As the system stands, female inmates in Chile can only have their children with them until they turn two. After that, the children are either put under the care of a family member or into the foster care system.
Speaking with a local news outlet, Ortiz said that plans have already been made to get together with the head of the police department and see what the situation is like.
“[We want to see] the immediate steps that we can take, based on the request they posed yesterday [Tuesday],” she told Cooperativa.
Ortiz also said that her council is looking into what measures can be taken so that mothers can have their children with them, at least until they turn three, especially when they have no family members to care for them.

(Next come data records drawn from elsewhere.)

Relaxed surfaces of ZnNTi3 (Pm-3m)

Miller indices refer to the conventional cell with roughly a = 4.1 Å. A slab's termination, or an adsorbate's site, needn't be the most stable one. Unless it was free, the lattice is the bulk crystal's, which may come from another functional.

A (310) slab (8 N, 24 Ti and 8 Zn atoms), relaxed in r2SCAN with the first 20 atoms held:
40
Lattice="4.086 0 0 0 12.921 0 0 0 25.6828" pbc="T T F"
Ti 2.043 3.23 10.58
Ti 2.043 9.691 10.58
Zn 0 1.292 11.226
Ti 0 7.753 11.226
N 2.043 7.753 11.226
Ti 2.043 5.814 11.872
Ti 2.043 12.275 11.872
Ti 0 3.876 12.518
N 2.043 3.876 12.518
Zn 0 10.337 12.518
Ti 2.043 1.938 13.164
Ti 2.043 8.399 13.164
Ti 0 0 13.81
N 2.043 0 13.81
Zn 0 6.46 13.81
Ti 2.043 4.522 14.457
Ti 2.043 10.983 14.457
Zn 0 2.584 15.103
Ti 0 9.045 15.103
N 2.043 9.045 15.103
Zn 0 12.826 7.597
Ti 2.043 10.909 8.096
N 2.043 2.553 8.679
Ti 0 2.706 8.656
Zn 0 9.072 8.863
Ti 2.043 0.631 9.131
Ti 2.043 7.034 9.357
Ti 0 11.576 9.932
N 2.043 11.657 9.963
Zn 0 5.183 10.07
Ti 2.043 7.032 15.687
Ti 2.043 0.629 15.779
Ti 0 5.107 16.275
N 2.043 5.213 16.54
Zn 0 11.613 16.466
Ti 2.043 3.209 16.896
Ti 2.043 9.755 16.929
Ti 0 1.318 17.494
N 2.043 1.429 17.837
Ti 2.043 12.488 18.233

Relaxed structures: LaMnO3

In LaMnO3, the spins of the Mn atoms were started parallel, alternating in sign from one plane of Mn to the next, or absent. The atoms, the lattice and the sizes of the moments relaxed in each state.

LaMnO3 (R-3c), spins ferromagnetic, unstable to distortion according to a learned potential, relaxed in PBEsol (VASP):
{"group": "R-3c", "cell": {"a": 5.505, "c": 13.19}, "sites": [["La", "6a", 0, 0, 0.25], ["Mn", "6b", 0, 0, 0], ["O", "18e", 0, 0.4411, 0.75]]}

LaMnO3 (started in R-3c), spins alternating (0001) planes, relaxed in PBEsol (VASP):
{"group": "R-3", "cell": {"a": 5.524, "c": 13.15}, "sites": [["La", "6c", 0, 0, 0.2508], ["Mn", "3a", 0, 0, 0], ["Mn", "3b", 0, 0, 0.5], ["O", "18f", 0.0134, 0.5744, 0.2485]]}

LaMnO3 (R-3c), no spin, relaxed in PBEsol (VASP):
{"group": "R-3c", "cell": {"a": 5.395, "c": 12.946}, "sites": [["La", "6a", 0, 0, 0.25], ["Mn", "6b", 0, 0, 0], ["O", "18e", 0, 0.4475, 0.75]]}
Relaxed structures: Ir(001) on BaO(001) (rock salt structure)

The metal film is strained to fit the substrate, and the learned potential PET-MAD placed it. DFT then relaxed the substrate's upper half and the film's two nearest planes, with the rest of the film rigid.

The substrate's slab alone (15 Ba and 15 O atoms), relaxed in r2SCAN+rVV10:
30
Lattice="3.9016 7.8033 0 -7.8033 3.9016 0 0 0 25.3104" pbc="T T F"
Ba -1.952 1.947 5.5
Ba -5.854 5.848 5.5
Ba -1.952 5.848 5.5
Ba 1.949 5.848 5.5
Ba -1.952 9.75 5.5
O -3.928 3.886 5.596
O -0.027 3.886 5.596
O -3.928 7.787 5.596
O -0.027 7.787 5.596
O 3.875 7.787 5.596
Ba 0 0 8.231
O -1.951 1.951 8.231
Ba -3.902 3.902 8.231
Ba 0 3.902 8.231
O -5.853 5.852 8.231
O -1.951 5.852 8.231
O 1.951 5.852 8.231
Ba -3.902 7.803 8.231
Ba 0 7.803 8.231
O -1.951 9.754 8.231
O -3.925 3.911 10.898
O -0.032 3.885 10.863
Ba 1.946 5.848 10.936
O -3.926 7.797 10.865
O -0.026 7.811 10.864
O 3.86 7.793 10.864
Ba -1.956 1.948 10.988
Ba -5.852 5.86 10.988
Ba -1.951 5.856 10.959
Ba -1.959 9.755 10.977

The substrate's slab alone (15 Ba and 15 O atoms), relaxed in r2SCAN+rVV10:
30
Lattice="3.9016 7.8033 0 -7.8033 3.9016 0 0 0 25.3104" pbc="T T F"
Ba -1.952 1.947 5.5
Ba -5.854 5.848 5.5
Ba -1.952 5.848 5.5
Ba 1.949 5.848 5.5
Ba -1.952 9.75 5.5
O -3.928 3.886 5.596
O -0.027 3.886 5.596
O -3.928 7.787 5.596
O -0.027 7.787 5.596
O 3.875 7.787 5.596
Ba 0 0 8.231
O -1.951 1.951 8.231
Ba -3.902 3.902 8.231
Ba 0 3.902 8.231
O -5.853 5.852 8.231
O -1.951 5.852 8.231
O 1.951 5.852 8.231
Ba -3.902 7.803 8.231
Ba 0 7.803 8.231
O -1.951 9.754 8.231
O -7.78 3.908 10.861
O -3.879 3.908 10.861
O 0.023 3.908 10.861
O -3.879 7.81 10.861
O 0.023 7.81 10.861
Ba -1.954 1.951 10.954
Ba -5.855 5.853 10.954
Ba -1.954 5.853 10.954
Ba 1.948 5.853 10.954
Ba -1.954 9.755 10.954

The strained film alone (40 Ir atoms), relaxed in r2SCAN+rVV10:
40
Lattice="3.9016 7.8033 0 -7.8033 3.9016 0 0 0 25.3104" pbc="T T F"
Ir 1.132 2.92 13.344
Ir -1.6 3.31 13.344
Ir -4.331 3.7 13.344
Ir -7.062 4.09 13.344
Ir 1.522 5.651 13.344
Ir -1.209 6.041 13.344
Ir -3.941 6.431 13.344
Ir 1.912 8.382 13.344
Ir -0.819 8.772 13.344
Ir -3.551 9.162 13.344
Ir -0.428 1.749 15.13
Ir -3.16 2.139 15.13
Ir -0.038 4.48 15.129
Ir -2.769 4.87 15.13
Ir -5.501 5.26 15.13
Ir 3.083 6.821 15.13
Ir 0.352 7.211 15.13
Ir -2.379 7.601 15.13
Ir -5.11 7.991 15.13
Ir -1.989 10.332 15.13
Ir 1.132 2.92 17.04
Ir -1.599 3.31 17.04
Ir -4.33 3.7 17.04
Ir -7.061 4.09 17.04
Ir 1.523 5.651 17.04
Ir -1.209 6.041 17.04
Ir -3.94 6.431 17.04
Ir 1.913 8.382 17.04
Ir -0.818 8.772 17.04
Ir -3.55 9.163 17.04
Ir -0.428 1.749 18.957
Ir -3.159 2.14 18.957
Ir -0.038 4.481 18.957
Ir -2.769 4.871 18.957
Ir -5.5 5.261 18.957
Ir 3.083 6.822 18.957
Ir 0.352 7.212 18.957
Ir -2.379 7.602 18.957
Ir -5.11 7.992 18.957
Ir -1.989 10.333 18.957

Further down the road, they will also evaluate the possibility of the women serving their time in their homes, so they can be with their children.
From the beginning, prisoners and prison reform has been a clear priority of Francis’s pontificate.
Just two weeks after his election in March 2013, the new pope visited a youth detention facility in Rome to celebrate Holy Thursday to wash the feet of twelve inmates, including Muslims and women.
Since then, visits to prisons have become a standard feature of papal travel, including a celebrated stop at the “Centro de Readaptación Social No. 3” in Juarez, Mexico, during a papal trip to Mexico in February 2016.
In November 2016, a group of roughly fifty inmates in an Italian men’s prison called the Costantino Satta detention center organized a “flash mob” celebrating the pope’s leadership on prison reform, including Greeks, Romanians, Moroccans, Tunisians, Tanzanians, Italians, and even a couple of Brits and Canadians, representing a variety of different religious backgrounds as well, such as Catholics, Muslims, Orthodox, Buddhists and atheists.
Charmingly, the prisoners performed a zumba-style routine of spins, funky steps and arm swings set to the tune of “Pope is Pop,” a song written about the pontiff by Italian composer Igor Nogarotto.
After a series of prison riots in Brazil in January 2017 left more than 50 people dead, Francis renewed his appeal “that prisons might be places of re-education and re-integration into society; and that the conditions of the life of prisoners might be worthy of human persons.”